Bracing for son's funeral

10:42, May 10 2014
Peter Ross Moran
SENTENCED: Peter Ross Moran, 24, was convicted of hurting a 2-year-old boy.

A young mother says she should not have to know how to plan her child's funeral, but she now does after Peter Ross Moran inflicted life-changing injuries on her 2-year-old son.

In the High Court in Palmerston North yesterday, Moran, 24, was sentenced to 3 years' jail for causing what Justice Jillian Mallon described as "catastrophic" injuries to the boy.

On May 16, 2011, Moran was living in a Ruahine St property with the child and his mum, Renee Robinson.

While she slept in her bed, he lashed out at the child, causing severe brain injuries by inflicting blunt-force trauma. A vein tore in the boy's brain, resulting in bleeding into the brain.

The brain also swelled to such an extent that more than half of it ended up dying. After it died, it turned into what paediatric radiologist Russell Metcalfe called "watery mush" before being reabsorbed.

The boy now has serious cognitive and communication issues, and the right side of his body is paralysed.


At Moran's sentencing yesterday, Robinson read her victim impact statement to the court. She said her son had been left with permanent damage to both sides of his brain. He has up to six seizures a day, with seizures progressively becoming worse.

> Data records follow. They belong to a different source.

Calculated properties

Crystal; Symmetry; Case; Functional; Remark; Result; experiment
3R-WS2; R3m; at 3 GPa; GFN1-xTB (tight binding); -; mean atomic volume 16 Å3/atom; WS2 (R3m) at ambient pressure: volume = 17.74 Å³/atom (diffraction)
In₂ClI; Amm2, #38; (001) biaxial strain, ε_∥ = +3.6%, ε_⊥ = 0; DFT-LDA; -; "directionally averaged hole effective mass (harmonic mean) 0.286 m₀; E_strain 12.19 meV/atom; mean in-plane normal stress in the tension-positive convention 1.650 GPa"; -
intermetallic ZnAl; R3̄m, #166; -; DFT-LDA; -; calculated band-gap energy 0.0 eV; -
Ba3B2As4; P212121; +1% biaxial strain in the (010) plane; HSE06@PBE; -; calculated band-gap energy 2.0 eV; -
Fe4Co3Ni; Cmmm; -; WC; -; total magnetic moment per atom 2.1 μB per atom; -
MgZn6Se7; R3m; +0.8% biaxial strain in the (0001) plane; PET-MAD-S 1.6+D3(BJ) (machine-learned potential); -; "E_strain 1.117 meV/atom; mean in-plane normal stress in the tension-positive convention 0.971 GPa"; -
Pt2Mo-type VNi₂; Immm, #71; -1% axial strain in the [100] direction; PET-OMAD-S (machine-learned potential); without LO-TO splitting; highest-frequency Γ mode without LO–TO splitting 283 1/cm; -
hafnium titanium sulfide Hf₂TiS₆; -; two-dimensional structure, in-plane strain: -1.5%, biaxial; GGA-PBEsol; -; "E_strain 5.708 meV/atom; average in-plane stress σ_2D (+ tensile, − compressive) -1.594 N/m"; -
intermetallic AlV; P6̄m2, #187; (0001) biaxial strain, ε = +0.75%; GGA-PBEsol; -; mean atomic volume 14 Å3/atom; -
γ-P₃N₅; Imm2, #44; under an applied pressure of 4 GPa; GGA-PBEsol; without LO-TO splitting; highest-frequency Γ mode without LO–TO splitting 1165 1/cm; -
InGaAlN3; P3m1; +2.25% biaxial strain in the (0001) plane; r²SCAN; -; directionally averaged hole effective mass (harmonic mean) 0.599 m₀; -
NaICl₂; R3̄m, #166; -; LDA+SOC; -; effective mass of electrons 0.80 m₀; -
strontium calcium zirconium oxide SrCaZr₂O₆; P4/mmm, #123; -; GGA-PBEsol; without LO-TO splitting; highest-frequency Γ mode without LO–TO splitting 803 1/cm; -
WMoS2Se2; P-6m2; +3% biaxial strain in the (0001) plane, other dimensions held; PBE+D3(BJ); -; "E_strain 24.85 meV/atom; mean in-plane normal stress in the tension-positive convention 6.988 GPa"; -
Pb2SnTiO6; P4mm; started as P4mm; GGA-PBEsol; -; ΔE_f -1.9 eV/atom; -
HgClI; P4̄m2, #115; +4.5% [100]/[001] shear strain; PBE+D3(BJ); doubtful; directionally averaged hole effective mass (harmonic mean) 0.574 m₀; -
GeSi3; Fmm2; -1.5% uniaxial strain along [001]; GGA-PBEsol; -; calculated band-gap energy 0.0 eV; -
Al₄P₃As; Cm, #8; -; PET-OMat-S (machine-learned potential); -; ΔE_f -0.6 eV/atom; -
MnP-type FeAs; Pnma, #62; (100) biaxial strain, ε = +0.75%; GGA-PBE; -; total magnetic moment per atom 0.0 μB per atom; -
yttrium fluoride YF₃; Pm3̄m, #221; -; vdW-DF2; -; lowest Γ-point phonon frequency excluding acoustic modes (imaginary reported as negative) 109.8 1/cm; -
GeBiGaSe4; I-4m2; -; GGA-PBEsol; -; ΔE_f -0.2 eV/atom; -
cubic ReO3; Pm-3m; +1% uniaxial strain along [001]; GGA-PBEsol; without LO-TO splitting; highest-frequency Γ mode without LO–TO splitting 718 1/cm; -
In₃GaP₂As₂; Cm, #8; (010) biaxial strain, ε = +0.8%; GGA-PBE; -; "E_strain 1.180 meV/atom; mean in-plane normal stress in the tension-positive convention 0.920 GPa"; -
Tl₃AsSe₃; R3m, #160; -; r²SCAN; -; mean atomic volume 30 Å3/atom; volume = 28.50 Å³/atom (diffraction)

{"formula": "α-germanium", "xc": "DFT (PBE)", "cell volume per atom [Å^3/atom]": 24, "lab value": "volume 22.64 Å³/atom (298 K, diffraction)"}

indium monosulfide (space group No. 194), sheet, 3-layer-thick film by PBE+D3 → calculated E_gap 1.24 eV; vs lab value: bulk InS (orthorhombic, Pnnm): band gap = 2.07 eV (4.2 K)
Al4Cu (space group No. 87), (001) surface plane, 5.9 Å thick layer by DFT (PBEsol) → density of electronic states g(E) within roughly 0.2 eV on either side of the Fermi level 0.566 states/eV per atom
HfGeO4 (space group I41/a), neutral O vacancy, 24-atom cell, from the pure elements by DFT-LDA (remark: doubtful: it includes the strain energy of another functional's geometry) → defect formation enthalpy ΔH_f 4.56 eV
Co9Ir2Rh (space group No. 189) by r2SCAN meta-GGA (remark: doubtful: it includes the strain energy of another functional's geometry) → E_mix (ref. IrCo3 and RhCo3, both P-6m2) -4.780 meV/atom
Cu2PbS4Zn (space group No. 82), neutral V(Zn), 32-atom supercell by TPSS → density of electronic states g(E) within roughly 0.4 eV on either side of the Fermi level 0.385 states/eV per atom
Ga2SSe, sheet by PBE+D4 → electron affinity χ 3.70 eV
Ag2Li2Sc (space group No. 12), neutral Li(Ag), 30-atom simulation cell, with respect to the elemental phases by DFT (PBE) (remark: doubtful: it includes the strain energy of another functional's geometry) → defect formation enthalpy ΔH_f 0.69 eV
CSi7 (space group No. 160) by DFT (PBEsol) → lattice parameter a 3.656 Å, unit cell dimension c 36.38 Å, density 2.468 g/cm3, average nearest-neighbor distance 2.180 Å, smallest interatomic separation 1.911 Å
Computed values

According to r2SCAN, Sr6AgGa (I4/mmm) has a total magnetic moment per atom of 0.00 μB/atom.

Calculated properties

At the r²SCAN+rVV10 level, a nonpolar o-phase (Pbcn) ZrO2 (111) film with 8 layers of metal ions and vacuum on both sides (orientation given in the axes of a 5.0 × 5.6 × 5.2 Å cell, both faces clean) (remark: not checked against measurements; the Pbcn crystal isn't quite a minimum; it may have no barrier to the lower form; only metastable) shows a γ_surf (mean of both faces) of 1.54 J/m2, an energy difference E − Em (m: bulk monoclinic P21/c phase) of 431.2 meV per cation, a ΔE above the lowest-energy configuration found for the same film of 96 meV per cation and an absolute difference in E_vac between the top and bottom surfaces of 0.01 eV. At the one-shot HSE06 on r²SCAN+rVV10 orbitals and geometries level, a free-standing (111) film of 8 cation layers cut from non-polar orthorhombic (Pbcn) HfO2 (indexed on a 4.9 × 5.7 × 5.2 Å cell, bare) (remark: not checked against measurements) shows a γ_surf (mean of both faces) of 1.35 J/m2, an energy difference E − Em (m: bulk monoclinic P21/c phase) of 319.2 meV per cation and an E_rel of the parent crystal (reference: bulk monoclinic P21/c) of 65.4 meV per cation.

- 4H-SiC, vacancy-phosphorus pair (VSi–PSi), 4H polytype, charge 0, spin 3/2, on the hexagonal site of Si and the quasi-cubic site of Si, about Cs symmetry, nucleus: Si with 4 C at 1.84 to 1.90 Å, 3.71 Å from the atom with the most spin, mean of 2 alike: DFT-HSE06 atomic spin population (Voronoi partitioning) 0.010 electrons, atomic s spin population ρs (PAW sphere) -0.003 electrons, integrated p spin density inside the atomic PAW sphere -0.006 electrons, integrated d spin density inside the atomic PAW sphere 0.011 electrons
- Si-I, oxygen-zinc pair (Oᵢ–Zn_Si), charge -1, spin 1/2, about Cs symmetry, nucleus: Si with 1 O at 1.63 Å, 2 Si at 2.32 Å and 1 Zn at 2.48 Å, with the most spin: r²SCAN on HSE06 geometries atomic spin population (Voronoi partitioning) 0.256 electrons
- monoclinic HfO₂ in P2₁/c, monoclinic, nitrogen-carbon pair (NO–CO), charge 0, spin 1/2, on the O site with 4 Hf at a mean 2.20 Å and the O site with 3 Hf at a mean 2.08 Å, about C1 symmetry, nucleus: Hf with 6 O at 2.02 to 2.36 Å and 1 C at 2.31 Å, 2.31 Å from the atom with the most spin: r²SCAN on HSE06 geometries (remark: this charge is never the stable one) atomic spin population (Voronoi partitioning) 0.033 electrons
- α-quartz SiO₂, phosphorus-carbon pair (PSi–CSi), charge 0, spin 1/2, about C1 symmetry, nucleus: Si with 4 O at 1.61 to 1.62 Å, 2.89 Å from the atom with the most spin: PBEsol on HSE06 geometries (remark: this charge is never the stable one) atomic spin population (Voronoi partitioning) 0.017 electrons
First-principles data

complex of a Ga vacancy and 3 added H near the a-Al2O3/a-InGa3Zn2O8 interface, 2.2 Å from interface 1 on the amorphous InGa3Zn2O8 side by HISS (remark: one site in one model; a metastable level in HSE06; includes a wider rearrangement of the stack; the same calculation in HSE06 missed its lab check) -> (+2/+1) charge transition level above the a-InGa3Zn2O8 VBM 2.40 eV, (+1/0) charge transition level above the a-InGa3Zn2O8 VBM 1.20 eV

Simulation summary

- TiWN2 (Pmm2): DFT (PBEsol) formation energy -1.25 eV per atom
- Al₆CuPt₂ (P-3m1, trigonal): DFT (PBEsol) formation energy -0.64 eV per atom
- Sn₂CoAuPd (P3m1, trigonal): BLYP formation energy -0.03 eV per atom
- ZnAg₂GeS₂Se₂ (Fmm2, orthorhombic): DFT (PBEsol) formation energy -0.31 eV per atom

DFT results

Within r²SCAN, an In atom (neighbours O at 2.03, 2.04, 2.20 and 2.22 Å; nearest metal In at 3.27 Å; 2.3 Å from the defect) at an O vacancy (charge +2; the missing O was bonded to 3 In; nearest metals In at 2.2 Å, In at 2.3 Å, In at 2.6 Å, Ga at 3.3 Å and Zn at 3.7 Å) in amorphous InGaZnO4 with a low mass density of 4.75 g cm⁻³ (remark: such values missed their lab check, which had only other elements; a learned potential made the glass; includes a lasting rearrangement of the glass) is found to have a ¹¹⁵In quadrupolar coupling constant C_Q of -434 MHz and a quadrupolar asymmetry parameter ηQ of 0.56.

Calculated properties

[PBEsol (partly with r²SCAN force constants) + T-matrix and Boltzmann transport] β-SiC, H replacing C, neutral, 1 unpaired electron, H relaxed off the site (remark: the same calculation in r2SCAN missed its lab check; leaves out scattering by the defect's spin or reorientation; may not be converged in the phonon mesh; rough, as it's largely extrapolated to long waves; from a small supercell, whose images affect the defect strongly): 300 K lattice thermal conductivity at a defect density of 1E21 cm-3 = 63.0 W/(m·K)
[HSE06 (partly with r²SCAN force constants) + T-matrix and Boltzmann transport] wurtzite AlN [P63mc], vacancy on Al's site, charge -3, no free-carrier scattering, 1e20 defects/cm³, averaged over directions (remark: the same calculation in r2SCAN missed its lab check on dopants that give free carriers; the defect's scattering is probably a little low; a lower structure may have been missed; this charge state may not be the stable one): κL (300 K, boundary MFP 20 nm) = 25.6 W/(m·K), κL (300 K, boundary MFP 100 nm) = 49.1 W/(m·K), κL (300 K, boundary MFP 1000 nm) = 81.7 W/(m·K)
[HSE06 (partly with r²SCAN force constants) + T-matrix and Boltzmann transport] wurtzite ZnO, Bi replacing Zn, charge +1, no free-carrier scattering, 1e20 defects/cm³, averaged over directions (remark: the same calculation in r2SCAN missed its lab check on dopants that give free carriers; the defect's scattering is probably a little low): κL (300 K, boundary MFP 20 nm) = 8.78 W/(m·K), κL (300 K, boundary MFP 100 nm) = 14.5 W/(m·K), κL (300 K, boundary MFP 1000 nm) = 19.4 W/(m·K)
[PBEsol (partly with r²SCAN force constants) + T-matrix and Boltzmann transport] cubic In2O3, Sn replacing In, S6-symmetric In site, charge +1, no free-carrier scattering, 1e20 defects/cm³ (remark: the same calculation in r2SCAN missed its lab check on dopants that give free carriers; the defect's scattering is probably a little low): κL (300 K, boundary MFP 20 nm) = 3.58 W/(m·K), κL (300 K, boundary MFP 100 nm) = 6.03 W/(m·K), κL (300 K, boundary MFP 1000 nm) = 10.1 W/(m·K)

"With every seizure he experiences, I never know if he will recover, or if it will be the one that causes more damage, or if it will be his last.

"Being aware what is required for the funeral of your son is not something a young mother should know."

Robinson said she had taken life for granted until the day her son was seriously injured.

"I had a little beautiful boy, I was in love with Peter Moran. He was my best friend, but life has now severely changed."

One of the hardest moments since that day was watching her son when a friend visited with their daughter.

"She asked her father to take her to the playground. [My son] wanted to go and tried to climb out of his bed, but just broke into tears.

"As a mother, it is hard to watch your child's face dissolve into tears and know there is nothing you can do to help. [My son] will never be able to live a life of independence, good health and freedom."

She said she had been made to feel like a criminal because of what happened.

"People ignorant to the facts of the case call me names in public."

The boy now lives with Robinson's parents, Adrian and Sheryl Downey.

Adrian Downey read a victim impact statement to the court on behalf of the couple, and said they felt they were paying a higher price for Moran's actions than he was.

Now the boy's fulltime caregivers, the couple had spent "every cent we have ever had" to provide care for the child.

They had had to take out a 100 per cent home loan to purchase a property which could house the child, Adrian Downey said.

Sheryl Downey had to give up work to become a fulltime caregiver, while her husband's career had suffered due to him not being able to dedicate enough time to his work.

The judge said Moran's age and lack of violent history had to be taken into account, but there could be no sentence discount for remorse.

"You maintain your innocence and are not remorseful."

The fact it was one instance of lashing out, instead of a prolonged period of abuse, also meant his sentence would not be the maximum seven years imprisonment, she said.